Thanks… does the same go for NVDA? Will it likely follow the QQQ and pull back a bit?
What target price do you forecast that GOOGL can reach (within 6-8 months)?
So I’m not sure about 6-8 months. We’d be buying it on a 2-year time horizon. Analyst consensus estimates for Google put it at a value of $201 on average. That consensus is often right and the analysts have done the work for me. So when making purchases based on the technical outlook, I tend to rely on analyst estimates and price targets.
I think with Google we’d probably look to buy Dec 2026 $120 calls or something like that. I’d have to take a close look at the option situation. But with a move up to $200, that’s a near 30% return.
seeing nvda just closed the gap from 116 – 120 what are your thoughts on nvda testing the 120 -125 gap.

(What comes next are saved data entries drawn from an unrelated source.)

{"formula": "AlVO4", "sg": "F-43m", "xc": "GGA-PBEsol", "Poisson's ratio ν_H in the Hill approximation": 0.395, "polycrystalline longitudinal sound velocity [km s⁻¹]": 8.356, "polycrystalline transverse sound velocity [km s⁻¹]": 3.485, "θ_D from the mean sound velocity [K]": 424.8}
{"formula": "RbMgSb", "sg": "P4/nmm", "case": "pressurized to 0.5 GPa", "xc": "DD-PBE0", "calculated lowest direct bandgap [eV]": 1.907}
{"formula": "Ti2Te3", "sg": "R-3m", "xc": "r²SCAN+rVV10", "density of states N(E) averaged over approximately E_F ± 0.2 eV [states/eV per atom]": 0.773, "DOS spin polarization near E_F [%]": 92.69, "max. atomic spin moment m_s [μB]": 0.975}
{"formula": "ordered In0.25Al0.75P0.75Sb0.25", "sg": "Amm2", "xc": "r²SCAN", "lowest Γ-point phonon frequency excluding acoustic modes (imaginary reported as negative) [1/cm]": 37.31}
{"formula": "ordered K0.4Na0.6H", "sg": "C2/m", "xc": "GGA-PBEsol", "V/N [Å³ per atom]": 17.0}
{"formula": "Ta3W2V", "sg": "P4/mmm", "xc": "SevenNet-l3i5 (machine-learned potential)", "V/N [Å³ per atom]": 16.6}
{"formula": "CoPt2Ni2", "sg": "I4mm", "xc": "HSE", "net spin moment [μB/atom]": 0.99}
{"formula": "SrCu2GeSi", "sg": "I4mm", "xc": "PET-OMat-S (machine-learned potential)", "arithmetic mean of the Voigt and Reuss shear moduli [GPa]": 46.37, "E_Hill [GPa]": 115.6, "elastic tensor component C11 [GPa]": 148.4, "elastic tensor component C12 [GPa]": 21.47, "elastic tensor component C13 [GPa]": 52.93, "elastic tensor component C33 [GPa]": 132.3}
{"formula": "NbAs", "sg": "I4_1md", "case": "+5.4% [100]/[001] shear strain", "xc": "r²SCAN", "calculated band gap [eV]": 0.00, "experiment": "unstrained NbAs (I41md): band gap 0 eV (metallic, no gap)"}
{"formula": "BaMgSiSn2", "sg": "I-4m2", "case": "lattice parameters set to BaMgGaSn2 values", "xc": "r²SCAN", "lowest Γ-point phonon frequency excluding acoustic modes (imaginary reported as negative) [1/cm]": 47.35}
{"formula": "Ba3TiSe5", "sg": "I4/mcm", "xc": "r²SCAN", "formation energy per atom [eV per atom]": -2.06}
{"formula": "RbClF2", "sg": "R-3m", "xc": "r²SCANh", "calculated band gap [eV]": 4.90}
{"formula": "Gd6TeO12", "sg": "R-3", "xc": "GGA-PBEsol", "remark": "without LO-TO splitting", "top zone-centre optical mode [1/cm]": 661}
{"formula": "Ca2Pt3Au3Al4", "sg": "Cmmm", "xc": "MS-PBEl", "remark": "doubtful: the cell and its end members may not have kept one structure", "mixing energy relative to CaPt3Al2 and CaAu3Al2 in the P6/mmm structure [meV atom⁻¹]": 23.28}
{"formula": "SOCl2", "sg": "P2_1/m", "xc": "PBEsol+D3", "remark": "doubtful: it relaxed to a cell whose proportions differ from the given one's by over 8%", "lowest Γ-point phonon frequency excluding acoustic modes (imaginary reported as negative) [1/cm]": 45.63}
{"formula": "Li6PO5I", "sg": "F-43m", "xc": "HSE", "remark": "doubtful: it includes the strain energy of another functional's geometry", "formation energy per atom [eV per atom]": -2.18}
{"formula": "PtAu5", "sg": "Cmmm", "xc": "r²SCAN+rVV10", "density of states N(E) averaged over approximately E_F ± 0.2 eV [states/eV per atom]": 0.291}
{"formula": "In2AlAs2P", "sg": "Cm", "xc": "PBEsol0", "calculated lowest direct bandgap [eV]": 1.954}
{"formula": "ordered Mg0.4Zn0.2Cd0.4O", "sg": "Imm2", "xc": "r²SCAN+D3(BJ)-ATM", "remark": "doubtful", "direction-averaged optical dielectric constant": 4.141, "directionally averaged long-wavelength refractive index": 2.035}
{"formula": "ScY2N3", "sg": "Immm", "xc": "r²SCAN", "lowest Γ-point phonon frequency excluding acoustic modes (imaginary reported as negative) [1/cm]": 60.52}
{"formula": "ordered Mg0.5Cd0.5Te", "sg": "R3m", "xc": "MACE-MPA-0 (machine-learned potential)", "V/N [Å³ per atom]": 35.7}
{"formula": "SrTe", "sg": "P6_3/mmc", "case": "+1.2% [11-20] uniaxial strain", "xc": "HSE", "calculated lowest direct bandgap [eV]": 2.911, "experiment": "unstrained SrTe (Fm-3m): smallest direct gap 3.6 eV (optical spectroscopy)"}
{"formula": "BeMn2O3", "sg": "Imm2", "case": "lattice parameters set to BeZn2O3 values", "xc": "PET-OMat-S (machine-learned potential)", "lowest Γ-point phonon frequency excluding acoustic modes (imaginary reported as negative) [1/cm]": 106.0}
{"formula": "Ir3Cu", "sg": "P4/mmm", "xc": "HISS", "density of states N(E) averaged over approximately E_F ± 0.2 eV [states/eV per atom]": 0.490, "average Fermi velocity [10⁵ m/s]": 6.999, "arithmetic mean of the Voigt and Reuss shear moduli [GPa]": 177.6, "E_Hill [GPa]": 447.1, "elastic tensor component C11 [GPa]": 623.9, "elastic tensor component C12 [GPa]": 156.9}
{"formula": "Ni2AuCu", "sg": "Cmmm", "xc": "PET-OMat-S (machine-learned potential)", "V/N [Å³ per atom]": 12.9}
{"formula": "CoCuW2P4", "sg": "P-3m1", "xc": "r²SCAN", "resistivity ρ at 300 K [uOhm cm]": 35.6}
{"formula": "MgSb4O8", "sg": "P-1", "xc": "HSE", "V/N [Å³ per atom]": 14.5}
{"formula": "Cs2NiBr5", "sg": "I4mm", "xc": "HSE", "calculated band gap [eV]": 1.13}
{"formula": "CoAsO4", "sg": "C2/m", "case": "at 6 GPa", "xc": "rVV10", "V/N [Å³ per atom]": 9.8}
{"formula": "ordered Ta0.75Nb0.25W", "sg": "Cmmm", "xc": "PBEsol+DMFT", "calculated band gap [eV]": 0.00}
{"formula": "Sc3CdGa2", "sg": "P4/mmm", "xc": "optB88-vdW", "remark": "doubtful: it includes the strain energy of another functional's geometry", "formation energy per atom [eV per atom]": -0.52}
{"formula": "Ta2Mn2Ir3Rh", "sg": "Fmmm", "xc": "PET-OMat-S (machine-learned potential)", "polycrystalline transverse sound velocity [km s⁻¹]": 2.740, "θ_D from the mean sound velocity [K]": 370.0}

I feel like the stock is shooting backup too quick so im unsure of when this might happen.
Well if the market continues pushing higher, then there’s no reason why NVDA can’t easily fill that gap. In fact, once the QQQ fully bottoms, we’ll be rallying for a good long while. Once this entire corrective period ends, we go into another bull market leg higher and that can last anywhere from 70-100 sessions and 25-30% in upside.